ACT research shows that participation in the EOS program can directly benefit students by allowing them to receive information about colleges and programs of which they may not otherwise have been aware. The findings indicate students who participate are more likely to apply to colleges and enroll than those who don’t.
 

ACT estimates the initiative will benefit as many as 725,000 students per year by providing colleges with no-cost access to the names of high school seniors participating in EOS. Over the next three years, ACT will study the impact of the initiative on college access, enrollment and retention. The organization will reach out to associations that serve the underserved population to make them aware of this change and encourage students to participate in the free program.
 

Student information is protected and made available through EOS only if a student authorizes ACT to share it. Only selected student information is released through the EOS program and only to organizations that provide educational, scholarship, career, or financial aid opportunities to students. There are stringent restrictions on how student data may be used. ACT follows industry standards for high levels of security to protect private and personally identifiable information.
 

The second initiative, ACT’s “Dialing for Scholars” project, aims to increase college access by reaching out to underserved students via phone, text or email in the weeks before scheduled national ACT test dates. ACT-registered students who receive fee waivers are twice as likely as other students to not show up on test day. ACT will proactively share information with those students—estimated at 150,000 individuals—to better prepare them for the testing experience and encourage them to show up and take the test. ACT will also provide post-test follow up to help students understand their score reports and prepare them for the college admission process.
 

The goal of the initiative is to increase the test-taking rate for students with fee waivers by 10 percent.
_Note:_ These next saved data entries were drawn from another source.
crystal	symmetry	case	functional	remark	result
ordered HfAuIn$_{0.5}$Ga$_{0.5}$	R3m	superlattice period 1 + 1	DFT-r2SCAN	-	ρ 12.30 g/cm3; nearest-neighbor distance averaged over all atoms 2.698 Å; length of lattice vector a 4.467 Å; c 21.92 Å; average distance between In and its 4 nearest neighbours 2.761 Å; average distance between Ga and its 4 nearest neighbours 2.714 Å
Hf$_2$Zn	I4/mmm	-	vdW-DF3-opt1	-	DOS near E$_F$ (about ±0.4 eV) 0.752 states/eV per atom
IrSn$_2$	Fm$\bar{3}$m	-	DFT-HSE06	-	DOS near E$_F$ (about ±0.4 eV) 0.346 states/eV per atom
MnCoRu$_4$Sb$_2$	P4/mmm	superlattice period 1 + 1	DFT-PBEsol	-	net magnetic moment μ 0.73 μ_B/atom
Ga2Se2S	I41md	-	DFT-r2SCAN	-	strong-absorption onset (α = 10 μm⁻¹) 3.424 eV; reflectivity at 589 nm 19.63 %; refractive index at 589 nm 2.591; extinction coefficient at 589 nm 0.001; refractive index at 193 nm 2.196; extinction coefficient at 193 nm 1.980
LaAuAlGa$_2$	Imm2	-	DFT-HSE06	-	DOS near E$_F$ (about ±0.4 eV) 0.212 states/eV per atom
In2SeS	P4/nmm	4 + 4 superlattice	SG4	doubtful: the k-mesh, or the interpolation on it, may be too coarse	DOS near E$_F$ (about ±0.4 eV) 0.419 states/eV per atom
Nb2NiPt	P2/m	2 + 2 superlattice	DFT-r2SCAN	-	volume per atom 15.2 Å3/atom
Ti2ZnN	Cmcm	-	PBEsol+DMFT	-	largest paramagnetic-state d-shell local moment at long times 0.172 Bohr magnetons; largest instantaneous d-shell magnetic moment 1.641 Bohr magnetons; quasiparticle mass enhancement 1.201
TaPd	P4/nmm	-	DFT-PBEsol	-	formation energy from the elements -0.38 eV/atom
Hf6CN	P312	-	MS-B86bl	-	DOS near E$_F$ (about ±0.4 eV) 0.673 states/eV per atom
NbSe$_2$H	R3m	-	rVV10	-	volume per atom 17.4 Å3/atom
- Pb2MnO4 (P-421c): HSE06 (remark: in its own antiferromagnetic order) magnetic moment 0.00 μB per atom
- NiNb2O6 (Pbcn): rev-vdW-DF2 (remark: in its own antiferromagnetic order) magnetic moment 0.00 μB per atom
- Th3Si2 (P4/mbm): BLYP magnetic moment 0.00 μB per atom
- barium iridate (Pm-3m): rev-vdW-DF2 magnetic moment 0.00 μB per atom [experiment: BaIrO3 (9-layer polytype, C2/m): saturation moment per atom = 0.006 μB (5 K, magnetisation)]
- corundum-type titanium(III) oxide: rVV10 magnetic moment 0.00 μB per atom
- tetragonal pentamolybdenum trisilicide (I4/mcm): LAK magnetic moment 0.00 μB per atom
- Co2SiO4 (Pnma): LDA (remark: in its own antiferromagnetic order) magnetic moment 0.00 μB per atom
- L12 FeNi3: AM05 magnetic moment 1.18 μB per atom [experiment: saturation moment per atom = 1.183 μB (magnetic induction)]
- L21 Fe2VSn: vdW-DF-cx (remark: in its own antiferromagnetic order) magnetic moment 0.00 μB per atom
- Zr2Ga (I4/mcm): LDA magnetic moment 0.00 μB per atom
- spinel manganese ferrite: rev-vdW-DF2 magnetic moment 0.71 μB per atom [experiment: saturation moment per atom = 0.654 μB (spinel, ceramic, extrapolated to 0 K, fired at 1400 C, same for oxygen pressures 2e-4 to 2e-1 atm)]
- thorium sesquisulfide (Pnma): r²SCAN+D4 magnetic moment 0.06 μB per atom
- LuFe2O4 (R-3m): vdW-DF2 (remark: in its own antiferromagnetic order) magnetic moment 0.00 μB per atom [experiment: net moment = 0.414 μB/atom (a saturated moment, from the magnetisation)]
- 1T-nickel ditelluride (P-3m1): vdW-DF2 magnetic moment 0.00 μB per atom
- L12 TaRh3: r²SCAN+rVV10 magnetic moment 0.00 μB per atom
- cubic perovskite rubidium cobalt fluoride: HSE06+D3 (remark: in its own antiferromagnetic order) magnetic moment 0.00 μB per atom
- Fe3Al2Si4 (Cmcm): vdW-DF-cx magnetic moment 0.00 μB per atom
- NbCo3 (P63mc): revTPSS magnetic moment 0.61 μB per atom [experiment: NbCo3 (C15, Fd-3m): saturation moment per atom = 0.128 μB]
- tantalum (Im-3m): revTPSS magnetic moment 0.00 μB per atom
- MnPSe3 (R-3): PBEsol (remark: in its own antiferromagnetic order) magnetic moment 0.00 μB per atom
- hexagonal close-packed thulium: revPBE+D3 (remark: 4f moments left out) magnetic moment 0.00 μB per atom [experiment: saturation moment per atom = 7.12 μB (observed saturation moment)]
- rhombohedral titanium trifluoride (R-3c): r²SCAN-L (remark: in its own antiferromagnetic order) magnetic moment 0.00 μB per atom
- NaYbS2 (R-3m): B3LYP (remark: in its own antiferromagnetic order) magnetic moment 0.00 μB per atom [experiment: saturation moment per atom = 0.4 μB (in a saturating field, in the basal plane, high-field magnetization)]
- Ho-211 (BaHo2CuO5): PBE+D3 (remark: in its own antiferromagnetic order; 4f moments left out) magnetic moment 0.00 μB per atom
When tantalum (Im-3m) (relaxed [100] tensile loading at a fixed hydrostatic pressure of −2 GPa, stress and strain measured from equilibrium at that pressure) is calculated with r²SCAN, the spacing of the Ta-Ta neighbours stretched most by the load at 20% strain in tension is 3.977 Å.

Calculated properties

Within r2SCAN meta-GGA, sulfur replacing chlorine in Sr2CuO2Cl2 (I4/mmm, No. 139) (1 out of 10) is found to have an energy of substitution of 2.40 eV.
Within optB86b-vdW, tin replacing palladium in L12 PdCu3 (Pm-3m, No. 221) (1 out of 8) (remark: doubtful: it includes the strain energy of another functional's geometry) is found to have an energy of substitution of 0.15 eV.
Within HSE06 hybrid DFT, scandium replacing titanium in TiNbGe (P4/nmm, No. 129) (1 out of 8) is found to have an energy of substitution of 0.83 eV.
Lead replacing tin (site 1 of 7) in ordered Sn0.4375Ge0.375Si0.1875 (Pm, No. 6) (1 out of 14) was studied in HSE06 hybrid DFT, where its energy of substitution equals 0.55 eV.
Within PET-OMat-S (machine-learned potential), lanthanum replacing strontium (site 1 of 2) in Sr2IrZn (R3m, No. 160) (1 out of 14) is found to have an energy of substitution of -0.49 eV.
Within DFT (PBEsol), selenium replacing phosphorus (4-fold site) in Na3Ca3AlP4 (P6_3mc, No. 186) (1 out of 16) is found to have an energy of substitution of -0.37 eV.
Within r2SCAN meta-GGA, lithium replacing magnesium in ordered Mg0.5Zn1.5SiO4 (Imm2, No. 44) (1 out of 4) is found to have an energy of substitution of 2.80 eV.
Within DFT-LDA, sulfur replacing arsenic (site 2 of 2) in ordered In0.4Al0.6As0.8Sb0.2 (I-4m2, No. 119) (1 out of 12) (remark: doubtful: it includes the strain energy of another functional's geometry) is found to have an energy of substitution of 0.01 eV.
amorphous-phase InGaZnO₄, O atom (bonded to 3 In and 1 Zn; 3.49 Å from the defect) at interstitial H (charge -1; as a hydroxyl; nearest metals In at 2.6 Å, Zn at 2.6 Å, Ga at 2.7 Å, Ga at 2.8 Å and In at 3.0 Å) by r2SCAN (remark: not checked against measurements; a learned potential made the glass; metals trap two of the electrons, and in HSE06 such forms are almost never as stable as charge +1; includes a lasting rearrangement of the glass; without the cell's charged background, about 0.2 eV higher per unit of positive charge; with the core hole its sign may differ) → initial-state O 1s binding-energy shift (relative to its element's mean in the defect-free film) -0.27 eV, initial-state O 1s binding-energy shift (relative to the same atom without the defect) -0.14 eV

1. trigonal In2Al4P5Sb in P3m1: DFT (PBEsol) (remark: doubtful: the gap is so narrow that the bands may be inverted) average electron effective mass 0.36 m_e
2. tetragonal intermetallic CsRbCa2Bi2 in P4mm: QSGW computed E_gap 2.08 eV
3. monoclinic silver mercury indium telluride (AgHgInTe3) in Cm, Cm atomic arrangement with 57% mixed pairs: PET-OMat-S (machine-learned potential) energy relative to the Cm ordering with 71% unlike pairs 8.314 meV/atom
4. trigonal rubidium manganese vanadium fluoride (RbMnVF6) in P312: MACE-MPA-0 (machine-learned potential) bulk modulus K 25 GPa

Computed values

[DFT (r2SCAN)] orthorhombic CoIn2IO8 (space group Cmmm): mean Bader basin volume V_Bader of Co = 8.8 Å^3, mean Bader basin volume V_Bader of In = 11.4 Å^3, mean Bader basin volume V_Bader of I = 8.5 Å^3, mean Bader basin volume V_Bader of O = 12.9 Å^3
[DFT (r2SCAN)] cubic MgHfRh2 (space group Fm-3m): C11 = 280 GPa, C12 = 118 GPa, C44 = 79.2 GPa
[DFT (r2SCAN)] orthorhombic LaNi5Ge2 (space group Immm): size of the Ge NMR quadrupolar coupling CQ = 25.8 MHz, highest Ge NQR frequency = 4.12 MHz
[hybrid DFT (HSE06)] Ca7V3N9 (space group P21/m): computed min. direct gap = 1.23 eV, computed Eg^SOC = 1.23 eV
[r²SCAN+rVV10] triclinic C28H26N4O8 (space group P-1): splitting of the top two valence bands = 0.15 eV
[DFT (r2SCAN)] Rh2FeAl (space group Fm-3m): Re εr at 633 nm wavelength = 11, imaginary part of the dielectric constant at a wavelength of 633 nm = 24
[r²SCAN+U+rVV10] monoclinic NH4VO(PO4)·H2O (space group P2_1): b-axis hole effective mass = 13 m₀
[r²SCAN+rVV10] monoclinic NaAgPuCl5 (space group C2/c): net magnetization = 0.6 Bohr magnetons per atom
[r²SCAN+rVV10] monoclinic Cs2HfBr4Cl2 (space group C2/m): size of the Hf NMR quadrupolar coupling CQ = 898 MHz, highest Hf NQR frequency = 192 MHz, main component Vzz of the EFG tensor at Br = 15.4 ×10²¹ V/m², asymmetry parameter η of the Br EFG tensor = 0.23, size of the Br NMR quadrupolar coupling CQ = 115 MHz, highest Br NQR frequency = 58.1 MHz
[DFT (r2SCAN)] tetragonal CoCuGe (space group P4/nmm): Co–Ge nearest-neighbor distance = 2.34 Å, Cu–Ge nearest-neighbor distance = 2.42 Å
[DFT (r2SCAN)] V3W6Mo (space group P-1): V–W nearest-neighbor distance = 2.64 Å, NN W–W separation = 2.66 Å, V–Mo nearest-neighbor distance = 2.67 Å
[DFT (r2SCAN)] tetragonal Sc2RuZn4 (space group P4/nmm): σ_abs/V for a small spherical nanoparticle in water at λ = 400–700 nm = 13 μm²/μm³, σ_abs/V for a small spherical nanoparticle in water at λ = 700–1350 nm = 2.9 μm²/μm³
[r²SCAN+rVV10] RbPb2PuCl8 (space group Pmmm): energy above the convex hull = 50 meV per atom, cohesive energy = 3.69 eV atom⁻¹, ρ = 4.98 g/cm3, energy of formation including the spin-orbit interaction = -1.859 eV atom⁻¹
[DFT (r2SCAN)] cubic Cs4CaPb3F12 (space group Im-3m): asymmetry parameter η of the Pb EFG tensor = 0.00
[r²SCAN+rVV10] tetragonal La4GeS3 (space group I4/mmm): enthalpy of formation = -2.1 eV atom⁻¹
[DFT (r2SCAN)] tetragonal Tb2Ni2Sn (space group P4/mbm): average volume per atom = 20 Å3/atom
DFT results

* Pb1 Sc2(10-10) surface [P63/mmc], 8.9 Å film: LDA (remark: doubtful: it includes the strain energy of another functional's geometry) surface formation energy 1.34 J/m2
* Cd2 Mg1 O2 S2 Zn1(110) surface [Amm2], 5.2 Å film: SevenNet-l3i5 (machine-learned potential) surface formation energy 0.64 J/m2
* anti-CdI2-type Ti2O(10-10) surface, 10.3 Å film: PBE surface formation energy 2.60 J/m2
* Ta2WCN2 [Amm2], (010) surface, 8.8 Å film: r2SCAN surface formation energy 3.58 J/m2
DFT results

r2SCAN+D3(BJ) gives hexagonal Xe (P63/mmc, no. 194) (pressurized to 4 GPa) an enthalpy relative to the fcc phase of -0.15 meV/atom.

MS0 predicts that Kr (P63/mmc) (at 8 GPa) (remark: doubtful: it includes the strain energy of another functional's geometry) has an enthalpy relative to the fcc phase of -0.12 meV/atom.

ACT’s data suggest this will result in at least 10,000 additional underserved students enrolling in postsecondary education. For the 2013-2014 academic year, ACT provided fee waivers valued at $32.6 million to more than 700,000 students.
 

The third initiative is the creation of an advisory council of counselors to work with ACT on the future development of ACT Profile, the organization’s free college and career planning community. More than 1,500 counselors have joined the beta for ACT Profile counselor accounts since September. ACT’s goal is to reach millions of students and the counselors who advise them, delivering personalized insights based on more than 30 years of ACT research, with a particular focus on reaching underserved students.
 

The three initiatives were to be shared today at the second White House College Opportunity Day of Action, a day-long summit being held at the Ronald Reagan Building and International Trade Center in Washington, D.C. and attended by President Barack Obama and First Lady Michelle Obama. ACT President Jon Erickson were scheduled to participate in the summit.